*TASK DETAILS:*
Using the forum thread on end-to-end driving, answer these short questions.
(a) Which three commands come out of the neural network in the end-to-end approach?
(b) On which game did DeepMind recently show unsupervised learning of representations working?
(c) What would a monolithic NN for a driving system usually have as its inputs and outputs?

*PAGE EXCERPT:*
>>>
Wayve: Urban Driving with End-to-End Deep Learning


Short demo with no narration:

Various clips with narration:

Blog post:



As I understand it:

End-to-end: Camera pixels go into a neural network, then steering, accelerator, and brake commands come out. The network learns to produce the actuator commands directly from the camera pixels.

Mid-to-mid: Camera pixels go into a perception neural network trained on large datasets of labelled images. A “mid-level representation” comes out. It goes into a second neural network, and that second network produces steering, accelerator, brake commands.

In either case, the neural network that produces the actuator commands is trained with imitation learning and/or reinforcement learning.

The pros of end-to-end: 1) allows training of a neural network on an unlimited amount of driving data with no human labelling or other bottlenecks and 2) allows the neural network to learn representations from pixels, rather than outputting representations (like 3D bounding boxes around vehicles) that are hand crafted by humans.

The con: since perception errors and driving errors aren’t corrected independently, the amount of training data needed to correct both kinds of errors is combinatorially larger than the amount needed to train both independently.

The pro of mid-to-mid: perception and driving are trained independently, allowing for errors to be corrected independently.

The cons: 1) requires massive labelling of images to train perception and 2) relies on hand crafted representations that may perform worse than learned representations due to the fallibility of human understanding and/or the differences between human cognition and neural network cognition.

But what I’ve just said might be an oversimplification. In another thread, @jimmy_d gave this explanation:

I am trying to wrap my head around this. Does this mean the driving network, or the driving part of a monolithic network, can take as its input both hand-crafted representations and learned representations?


Tesla AI and behaviour cloning: what’s really happening?
Tesla from an Investor Perspective

I guess a third option would be to do unsupervised learning of representations. DeepMind recently showed this working on StarCraft:

Unsupervised representation learning would decompose perception and action, while still allowing the neural networks to be trained on an unlimited amount of driving data with no need for human labelling.



My explanation was probably needlessly complicated. Let me try again:

There are a lot of different ways you can decompose the problem of driving. You can also choose not to decompose it. If you choose not to decompose it then you have a monolithic system. For a driving system that is an NN that would be a monolithic NN and would usually be sensors as inputs and actuators as outputs. To train such a network you need to supply examples of sensor / actuation examples. This works really well for demonstrations and is quite easy to do up to a level that shows some level of useful functionality. But this approach has numerous drawbacks. One is that it’s very data intensive for the level of functionality that it provides. Another is that it, by design, does not interface with other systems that would allow for regulation, inspection, and so forth. These limitations are a big enough problem that nobody is currently developing commercial products using this method.

If you decompose the problem into multiple blocks you can often get better results on each block than a monolithic system. This requires that you do a good job of defining the blocks and their interfaces, which is not a trivial problem but it has been studied in depth and is relatively well understood for some arrangements. Some blocks might be best done by NNs and other blocks by other techniques. Today this is the most common approach for developing commercial products. The main reason that this approach is taken today is that it allows for better block performance given appropriate labor and capital. Organizations that take this approach are making the decision to invest additional resources to get better performance sooner.
<<<
*COLLECTED DATA:*
>>>
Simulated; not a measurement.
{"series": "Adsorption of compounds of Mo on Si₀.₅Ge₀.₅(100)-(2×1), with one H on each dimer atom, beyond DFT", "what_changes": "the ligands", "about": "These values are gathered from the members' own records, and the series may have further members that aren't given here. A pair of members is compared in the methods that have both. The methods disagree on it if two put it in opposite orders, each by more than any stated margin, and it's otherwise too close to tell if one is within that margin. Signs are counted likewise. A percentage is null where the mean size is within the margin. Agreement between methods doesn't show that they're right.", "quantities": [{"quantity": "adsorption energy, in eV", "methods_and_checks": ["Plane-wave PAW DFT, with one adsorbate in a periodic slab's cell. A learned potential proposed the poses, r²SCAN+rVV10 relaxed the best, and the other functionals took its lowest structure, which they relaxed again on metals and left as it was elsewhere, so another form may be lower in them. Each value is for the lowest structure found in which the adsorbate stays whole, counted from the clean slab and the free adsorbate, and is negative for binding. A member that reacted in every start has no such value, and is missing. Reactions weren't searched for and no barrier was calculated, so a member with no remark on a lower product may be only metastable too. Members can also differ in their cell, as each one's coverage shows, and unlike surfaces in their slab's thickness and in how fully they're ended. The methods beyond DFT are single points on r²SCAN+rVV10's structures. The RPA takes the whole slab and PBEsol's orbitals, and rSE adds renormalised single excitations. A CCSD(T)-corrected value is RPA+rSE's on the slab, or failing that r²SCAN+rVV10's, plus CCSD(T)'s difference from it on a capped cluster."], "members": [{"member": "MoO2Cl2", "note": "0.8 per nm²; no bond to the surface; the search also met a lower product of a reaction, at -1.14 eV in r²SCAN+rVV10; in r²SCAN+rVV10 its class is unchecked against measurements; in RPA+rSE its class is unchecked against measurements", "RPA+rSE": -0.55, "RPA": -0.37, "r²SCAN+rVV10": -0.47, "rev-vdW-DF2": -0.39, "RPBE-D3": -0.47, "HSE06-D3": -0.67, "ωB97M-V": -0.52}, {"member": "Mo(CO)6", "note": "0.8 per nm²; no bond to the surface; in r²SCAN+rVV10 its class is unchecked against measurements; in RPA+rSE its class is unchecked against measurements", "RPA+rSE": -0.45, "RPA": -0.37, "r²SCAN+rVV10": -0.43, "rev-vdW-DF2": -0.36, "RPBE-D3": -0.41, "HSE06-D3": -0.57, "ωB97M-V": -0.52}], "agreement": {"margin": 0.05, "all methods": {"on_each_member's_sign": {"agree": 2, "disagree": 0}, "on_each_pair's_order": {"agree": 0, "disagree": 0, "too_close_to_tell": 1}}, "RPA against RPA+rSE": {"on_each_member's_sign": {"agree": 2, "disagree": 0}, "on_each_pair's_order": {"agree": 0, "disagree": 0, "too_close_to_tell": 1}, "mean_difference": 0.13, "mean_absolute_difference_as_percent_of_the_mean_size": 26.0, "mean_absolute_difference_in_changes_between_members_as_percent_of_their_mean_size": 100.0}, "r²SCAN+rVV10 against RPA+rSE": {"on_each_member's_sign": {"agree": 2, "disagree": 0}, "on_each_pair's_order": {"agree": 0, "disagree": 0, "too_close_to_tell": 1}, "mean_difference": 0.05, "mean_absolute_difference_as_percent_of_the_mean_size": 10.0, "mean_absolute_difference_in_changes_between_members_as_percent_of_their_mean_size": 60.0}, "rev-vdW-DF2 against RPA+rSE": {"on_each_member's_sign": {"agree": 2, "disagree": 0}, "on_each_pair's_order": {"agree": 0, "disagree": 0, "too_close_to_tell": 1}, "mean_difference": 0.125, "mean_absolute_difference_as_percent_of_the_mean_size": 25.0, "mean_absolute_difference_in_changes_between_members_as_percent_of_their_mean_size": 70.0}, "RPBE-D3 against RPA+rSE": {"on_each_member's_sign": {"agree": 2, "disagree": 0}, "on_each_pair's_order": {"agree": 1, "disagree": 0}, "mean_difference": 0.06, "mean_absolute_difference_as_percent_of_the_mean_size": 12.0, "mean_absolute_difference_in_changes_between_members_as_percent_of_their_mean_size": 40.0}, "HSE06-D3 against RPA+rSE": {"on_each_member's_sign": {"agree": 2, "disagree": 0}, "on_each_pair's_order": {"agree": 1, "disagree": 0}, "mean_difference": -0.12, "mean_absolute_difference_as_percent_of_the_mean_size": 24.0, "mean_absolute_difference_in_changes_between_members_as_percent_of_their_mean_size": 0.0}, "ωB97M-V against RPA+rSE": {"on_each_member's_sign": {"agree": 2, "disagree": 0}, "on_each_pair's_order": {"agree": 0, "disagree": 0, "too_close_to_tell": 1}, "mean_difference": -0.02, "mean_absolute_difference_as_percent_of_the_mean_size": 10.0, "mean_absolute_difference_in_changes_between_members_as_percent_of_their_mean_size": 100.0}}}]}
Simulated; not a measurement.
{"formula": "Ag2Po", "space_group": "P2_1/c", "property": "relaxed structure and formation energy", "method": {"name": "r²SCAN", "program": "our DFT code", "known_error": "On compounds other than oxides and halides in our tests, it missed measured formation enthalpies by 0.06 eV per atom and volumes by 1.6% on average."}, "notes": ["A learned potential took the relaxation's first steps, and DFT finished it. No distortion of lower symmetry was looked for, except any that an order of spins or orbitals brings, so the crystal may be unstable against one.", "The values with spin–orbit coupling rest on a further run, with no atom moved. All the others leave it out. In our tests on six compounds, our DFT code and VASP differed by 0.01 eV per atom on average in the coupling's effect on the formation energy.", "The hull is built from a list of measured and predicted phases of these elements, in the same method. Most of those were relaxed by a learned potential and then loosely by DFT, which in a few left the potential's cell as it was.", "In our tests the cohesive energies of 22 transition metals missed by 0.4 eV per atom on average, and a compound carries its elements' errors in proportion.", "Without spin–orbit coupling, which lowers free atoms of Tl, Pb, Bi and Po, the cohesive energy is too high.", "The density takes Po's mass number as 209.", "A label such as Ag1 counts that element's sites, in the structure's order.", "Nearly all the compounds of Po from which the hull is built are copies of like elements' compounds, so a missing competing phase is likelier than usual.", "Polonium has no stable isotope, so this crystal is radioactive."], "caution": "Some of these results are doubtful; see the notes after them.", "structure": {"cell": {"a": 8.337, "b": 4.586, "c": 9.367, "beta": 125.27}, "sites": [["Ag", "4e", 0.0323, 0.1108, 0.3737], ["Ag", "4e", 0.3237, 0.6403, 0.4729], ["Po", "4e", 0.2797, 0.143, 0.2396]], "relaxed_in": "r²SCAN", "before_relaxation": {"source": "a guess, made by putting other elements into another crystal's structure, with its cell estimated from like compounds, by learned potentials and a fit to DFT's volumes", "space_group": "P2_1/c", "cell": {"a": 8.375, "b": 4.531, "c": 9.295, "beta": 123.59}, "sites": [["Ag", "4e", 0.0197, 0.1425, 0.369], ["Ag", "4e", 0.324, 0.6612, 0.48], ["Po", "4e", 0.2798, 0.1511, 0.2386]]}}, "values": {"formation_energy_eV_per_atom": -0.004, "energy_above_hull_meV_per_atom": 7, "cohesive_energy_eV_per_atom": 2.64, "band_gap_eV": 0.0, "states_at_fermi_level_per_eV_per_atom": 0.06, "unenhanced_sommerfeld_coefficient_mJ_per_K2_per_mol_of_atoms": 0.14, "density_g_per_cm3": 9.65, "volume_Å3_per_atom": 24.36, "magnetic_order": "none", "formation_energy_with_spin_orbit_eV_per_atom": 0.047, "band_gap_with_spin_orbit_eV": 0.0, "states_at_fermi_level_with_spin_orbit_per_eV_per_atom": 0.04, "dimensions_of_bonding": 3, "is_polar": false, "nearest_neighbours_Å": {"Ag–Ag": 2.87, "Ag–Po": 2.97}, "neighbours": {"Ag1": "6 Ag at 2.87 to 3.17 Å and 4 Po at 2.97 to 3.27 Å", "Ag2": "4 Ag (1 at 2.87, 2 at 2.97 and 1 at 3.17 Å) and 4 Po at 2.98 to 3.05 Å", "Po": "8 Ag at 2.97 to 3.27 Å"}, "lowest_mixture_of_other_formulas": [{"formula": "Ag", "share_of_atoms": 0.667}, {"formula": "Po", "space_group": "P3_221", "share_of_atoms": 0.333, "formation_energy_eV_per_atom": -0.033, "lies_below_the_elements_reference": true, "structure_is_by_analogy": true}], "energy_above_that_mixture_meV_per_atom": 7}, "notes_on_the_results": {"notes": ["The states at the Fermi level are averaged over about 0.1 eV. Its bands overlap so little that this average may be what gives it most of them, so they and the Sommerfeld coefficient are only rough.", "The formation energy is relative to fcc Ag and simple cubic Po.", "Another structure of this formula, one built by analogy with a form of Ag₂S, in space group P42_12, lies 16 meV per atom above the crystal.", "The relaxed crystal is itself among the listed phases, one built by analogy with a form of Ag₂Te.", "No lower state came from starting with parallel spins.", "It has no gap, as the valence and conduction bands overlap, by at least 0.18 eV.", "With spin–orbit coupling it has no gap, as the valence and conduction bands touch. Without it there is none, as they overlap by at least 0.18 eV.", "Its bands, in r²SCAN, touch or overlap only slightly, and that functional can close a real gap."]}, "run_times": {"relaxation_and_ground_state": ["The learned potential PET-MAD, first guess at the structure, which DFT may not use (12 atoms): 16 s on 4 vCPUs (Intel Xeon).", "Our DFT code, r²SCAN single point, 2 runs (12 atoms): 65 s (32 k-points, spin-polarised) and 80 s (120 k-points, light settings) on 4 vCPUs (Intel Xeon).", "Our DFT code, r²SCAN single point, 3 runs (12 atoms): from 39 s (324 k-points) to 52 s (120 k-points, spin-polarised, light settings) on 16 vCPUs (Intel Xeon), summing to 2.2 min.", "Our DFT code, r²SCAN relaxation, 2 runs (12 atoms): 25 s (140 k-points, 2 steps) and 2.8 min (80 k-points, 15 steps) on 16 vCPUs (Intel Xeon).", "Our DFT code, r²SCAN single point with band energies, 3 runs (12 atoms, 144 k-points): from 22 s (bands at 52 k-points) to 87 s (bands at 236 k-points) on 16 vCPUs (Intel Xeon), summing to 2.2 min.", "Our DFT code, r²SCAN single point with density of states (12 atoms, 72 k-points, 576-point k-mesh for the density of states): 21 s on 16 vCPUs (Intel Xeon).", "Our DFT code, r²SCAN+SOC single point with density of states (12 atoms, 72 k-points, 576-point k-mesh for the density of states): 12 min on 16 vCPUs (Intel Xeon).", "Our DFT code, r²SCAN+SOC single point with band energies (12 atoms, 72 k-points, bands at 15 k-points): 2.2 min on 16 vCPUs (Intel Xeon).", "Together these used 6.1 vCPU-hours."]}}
<<<
*ANSWER SECTION:*
(a) Steering, accelerator, and brake commands.
(b) StarCraft.
(c) Sensors as inputs and actuators as outputs.